Carter uses the Project Approach as a teaching strategy in her More at Four classroom. This style of project-based learning enables teachers to guide the students through in-depth studies of real-world topics while allowing students to find success and fulfillment in their work. For Carter’s class the real-world topic was building – motorcycles to be exact.
“This project began with an interest in the block center, where the kids were constantly building basically anything you could imagine,” Carter said. “I wanted to give them a hands-on experience to extend this building with real materials.” Recycled tires, scrap wood, and other supplies were donated by parents and hardware stores and were pulled together after the student’s planning process, which jumped off with in-depth research to compare and contrast various motorcycles and flesh out on paper a vision for the classroom motorcycle.
Before bike building commenced, the children were given the opportunity to manipulate the materials and practice safe technique using the wood, hammer and nails. Initial attempts at building certainly heightened curiosity and creativity for the students, but resulted in a bike that lacked any shape or structure beyond that of a pile of wood. Further brainstorming and officially drawn plans helped get a structure going – and the project took off.
“This became just another center for us, where four or five kids would come out and help at a time,” Carter said. “The kids did all the nailing, they helped hold the wood in place for each other, and they did all the painting. We also had a parent that helped sand it before painting.”
So, what were the challenges?
“Throughout the 7-week process our biggest discussions were probably about the wheels,” Carter explained. “The kids were pretty stuck on the idea that a motorcycle only has two wheels, however, I knew that in order for our bike to stand with the materials we had, we would need at least three wheels.” After some intense research online, Carter revealed pictures to the children of some 3-wheeled bikes, most of which looked pretty “cool” and therefore acceptable for the tough, 4-year-old crowd.
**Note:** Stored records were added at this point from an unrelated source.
fluorite-type platinum dialuminide (space group Fm-3m, cubic) (uniaxially strained by +1.2% along [111]) was studied in GGA-PBEsol, where its V/N equals 17.2 A^3/atom. As measured, unstrained PtAl2 (Fm-3m) has a volume of 17.20 Å³/atom (diffraction).
Al2GaP2Sb (space group I-4m2, tetragonal) (+3% equibiaxial strain in (001)) was studied in PET-OMat-S (machine-learned potential), where its V/N equals 24.4 A^3/atom.
Al2Ti6C (space group Fm-3m, cubic) was studied in DFT-LDA (remark: doubtful), where its V/N equals 14.7 A^3/atom.
IrIn2 (space group C2/m) was studied in vdW-DF2, where its V/N equals 24.0 A^3/atom.
Within r2SCAN+rVV10, sodium metagallate (space group R-3m, rhombohedral) is found to have a V/N of 10.1 A^3/atom. When NaGaO2 (Pna21) is measured, the volume is 13.12 Å³/atom (diffraction).
Within GGA-PBEsol, Ni2TaTi3 (space group Fmm2, orthorhombic) is found to have a V/N of 14.5 A^3/atom.
Within MACE-MPA-0 (machine-learned potential), Ba4Ga4Al3Si (space group I-42m) is found to have a V/N of 28.2 A^3/atom.
Within r2SCAN+rVV10, HfZrSe2Te2 (space group C2/m) (-1.6% biaxial strain in the (100) plane) is found to have a V/N of 27.9 A^3/atom.
Within MACE-MPA-0 (machine-learned potential), Ta2AgLiO6 (space group R3, rhombohedral) is found to have a V/N of 11.9 A^3/atom.
Within HSE06 hybrid DFT, ScGeS (space group P4/nmm, tetragonal) is found to have a V/N of 18.1 A^3/atom.
Au5AgPt2 (space group I4/mmm, tetragonal) (uniaxially strained by -2% along [110]) was studied in GGA-PBEsol, where its V/N equals 16.4 A^3/atom.
Within GGA-PBEsol, strontium hexafluorozirconate (space group Fm-3m, cubic) is found to have a V/N of 21.5 A^3/atom.
InS (space group R3m) was studied in rev-vdW-DF2, where its V/N equals 26.6 A^3/atom. Measurements on InS (Pnnm) find a volume of 23.29 Å³/atom (diffraction).
GaSrH5 (space group F-43m, cubic) was studied in r2SCAN meta-GGA, where its V/N equals 10.8 A^3/atom.
Within r2SCAN meta-GGA, Rb2NaCaF6 (space group Fm-3m) (at 6 GPa) is found to have a V/N of 15.4 A^3/atom.
GaHf2N (space group P6_3/mmc, hexagonal) (uniaxially strained by +0.5% along [1-100]) was studied in HSE06 hybrid DFT, where its V/N equals 15.5 A^3/atom.
Ga2Mg6N (space group Fm-3m, cubic) was studied in GGA-PBEsol, where its V/N equals 17.5 A^3/atom.
Within GGA-PBEsol, NiScF6 (space group R-3, rhombohedral) (remark: doubtful) is found to have a V/N of 12.7 A^3/atom.
Within HSE06+D3(BJ), Hf2Se4Br3Cl (space group P1, triclinic) is found to have a V/N of 25.7 A^3/atom.
Within rev-vdW-DF2, 3R-tantalum(IV) selenide (pressure: 4 GPa) is found to have a V/N of 20.4 A^3/atom. When TaSe2 (P63/mmc) at ambient pressure is measured, the volume is 21.58 Å³/atom (diffraction).
Within HISS, Ga2Cd (space group I4_1/amd, tetragonal) is found to have a V/N of 20.3 A^3/atom.
PbBeSSe (space group R3m, rhombohedral) was studied in PET-OMAD-S (machine-learned potential), where its V/N equals 24.3 A^3/atom.
Within r2SCAN+D3(BJ)-ATM, B3 beryllium monosulfide (-1% equibiaxial strain in (110)) is found to have a V/N of 14.0 A^3/atom.
Within HSE06 hybrid DFT, CuLaSe2 (space group R-3m, rhombohedral) is found to have a V/N of 33.7 A^3/atom. Experimentally, CuLaSe2 (P21/c) has a volume of 23.06 Å³/atom (diffraction).
Within r2SCAN meta-GGA, Sn2CdPb2S5 (space group R-3m, rhombohedral) (+0.75% equibiaxial strain in (0001)) is found to have a V/N of 24.7 A^3/atom.
Within DFT-LDA, Li2SiS3 (space group Cmc2_1, orthorhombic) (pressure: 6 GPa) is found to have a V/N of 16.7 A^3/atom.
Within r2SCAN meta-GGA, ReRbCl6 (space group R-3, rhombohedral) (+1% equibiaxial strain in (10-10)) is found to have a V/N of 27.4 A^3/atom.
Within SCAN, Sc2AlN3 (space group I4/mmm) (+1.5% uniaxial strain along [001]) is found to have a V/N of 10.6 A^3/atom.
Within GGA-PBEsol, B3PAsSb (space group Imm2, orthorhombic) (pressure: 9 GPa) is found to have a V/N of 13.4 A^3/atom.
Zr8Co2CuNi (space group P422) was studied in PET-OMat-S (machine-learned potential), where its V/N equals 18.6 A^3/atom.
Within GGA-PBEsol, 4H-germanium (uniaxially strained by -1.6% along [11-20]) is found to have a V/N of 22.8 A^3/atom. Experimentally, unstrained Ge (Fd-3m) has a volume of 22.63 Å³/atom (298 K, diffraction).
Ir2RbAs2 (space group I4/mmm, tetragonal) was studied in r2SCAN meta-GGA, where its V/N equals 22.7 A^3/atom.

First-principles data

Q: What does rev-vdW-DF2 give for H$_{2}$_ads → 2 H_ads on Mo(110) (CO precoverage = 12.5 nm⁻²) (1.12 nm² cell) (remark: this method missed its lab check on clean surfaces' barriers)?
A: The barrier height from the adsorbed reactant to the transition state is 0.79 eV, the reverse reaction barrier with respect to separately adsorbed products is 1.06 eV and the apparent activation energy relative to the gas-phase reactant is 0.74 eV.

Task: estimate the RPBE//rev-vdW-DF2 result for the surface reaction cyclo[C(CH)CCHCHCH](ads) → cyclo[C(CH)CCCHCH](ads) + H(ads) on IrSi(011) (Si termination, b < a < c setting).
Answer: barrier height from the adsorbed reactant to the transition state 1.36 eV

Q: What does optB88-vdW//rev-vdW-DF2 give for *SiF2I2 → *SiFI2 + *F on the Ni/Si-terminated NiSi(111) facet (remark: the same calculation in rev-vdW-DF2 missed its lab check; only an estimate, as no saddle converged)?
A: The barrier height from the adsorbed reactant to the transition state is 1.01 eV and the apparent activation energy relative to the gas-phase reactant is 0.34 eV.

Q: What does r2SCAN+rVV10//rev-vdW-DF2 give for the dissociation step cyclo[C(CH$_{2}$CH$_{3}$)(SiH)CHCHCHCH]_ads → CpEt_ads + SiH_ads on the CoSi$_{2}$(111) slab terminated by Si (remark: the same calculation in rev-vdW-DF2 missed its lab check; the barrier may be too low, as DFT didn't follow the whole path)?
A: The barrier height from the adsorbed reactant to the transition state is 0.69 eV.

Q: What does rev-vdW-DF2 give for the reaction Rh(C2H4)2(Cp)* → Rh(cyclo[CCHCHCHCH])(C2H4)2* + H* on Rh(111) precovered with 10.2 O per nm² (1.57 nm² cell) (remark: this method missed its lab check on clean surfaces' barriers; includes a transfer of charge that depends on the cell, and is probably overstated)?
A: The barrier height from the adsorbed reactant to the transition state is 0.57 eV.

Q: What does r2SCAN+rVV10//rev-vdW-DF2 give for the reaction Ti(N(CH3)2)2* → Ti(N(CH3)2)* + N(CH3)2* on Si-terminated TiSi(210) (axes b < c < a) (remark: the same calculation in rev-vdW-DF2 missed its lab check; the saddle has no imaginary mode on a rigid slab)?
A: The barrier height from the adsorbed reactant to the transition state is 1.10 eV.

Q: What does rev-vdW-DF2 give for Ti(CH$_{3}$)(NH$_{2}$)Cl$_{3}$* dissociation into Ti(NH$_{2}$)Cl$_{3}$* and CH$_{3}$* on the N/Ti-terminated TiN(100) surface (remark: this method missed its lab check)?
A: The barrier height from the adsorbed reactant to the transition state is 1.03 eV.

Task: estimate the RPBE//rev-vdW-DF2 result for CHOH* dissociation into CH* and OH* on the Si/Ti-terminated Ti$_{5}$Si$_{3}$(0001) surface (remark: its magnetic state may differ from rev-vdW-DF2's; the program warned about an electronic state).
Answer: barrier height from the adsorbed reactant to the transition state 0.11 eV

Q: What does optB88-vdW//rev-vdW-DF2 give for CH$_{2}$NH* → CH$_{2}$N* + H* on the Al-terminated RuAl(100) surface (remark: the same calculation in rev-vdW-DF2 missed its lab check)?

Crisis averted.
According to Carter, the planning of the project came easily because of the children’s level of interest.
“Just like any other center, disagreements arise…but this is part of the learning process – how to communicate effectively with peers to solve problems,” Carter said. “After reflecting on the process and the product, the kids only regret that our bike doesn’t have real jets and a motor for us to put gas in.”
The final product – to which the children honorably assigned the name ‘King Rumble’ – does indeed lack a real motor. For the children, hearing the growl of a live motorcycle would be icing on the cake.

Durham’s Partnership for Children, the local agency that administers Durham County’s More at Four program, contacted Officer Chris Fisher with the Durham Police Department to organize a visit from the motorcycle unit to the preschool classroom.
Law enforcement leaders have long supported high-quality early childhood education, recognizing the value of investing in our children early as a critical strategy to reduce crime, lower prison costs and save taxpayers money. Much evidence, particularly results from a long-term study of Michigan’s Perry Preschool, shows that at-risk children who do not participate in high-quality programs are five times more likely to be chronic offenders by age 27 than children who do attend. From the remediation perspective, it is far less costly to get kids on track early and significantly reduce the likelihood that they will commit crimes. Making that connection is priceless.
And so was the look on the children’s faces as they saw a uniformed officer riding – quite loudly – onto the preschool grounds on a sunny Friday morning, truly bringing their project to completion.

“The City of Durham and the Durham Police Department recognize the importance of early education programs like More at Four and the impact these programs have on a young person’s success in life,” said Kammie Michael, spokeswoman for the Durham Police Department. “High-quality preschool programs are one of the most fundamental crime prevention tools available. According to several studies, high school graduates are less likely to become involved in crime and more likely to become productive citizens.”
At the rate these young students are going, they might just leave us behind in their dust. And to be honest, that is all we ever wanted.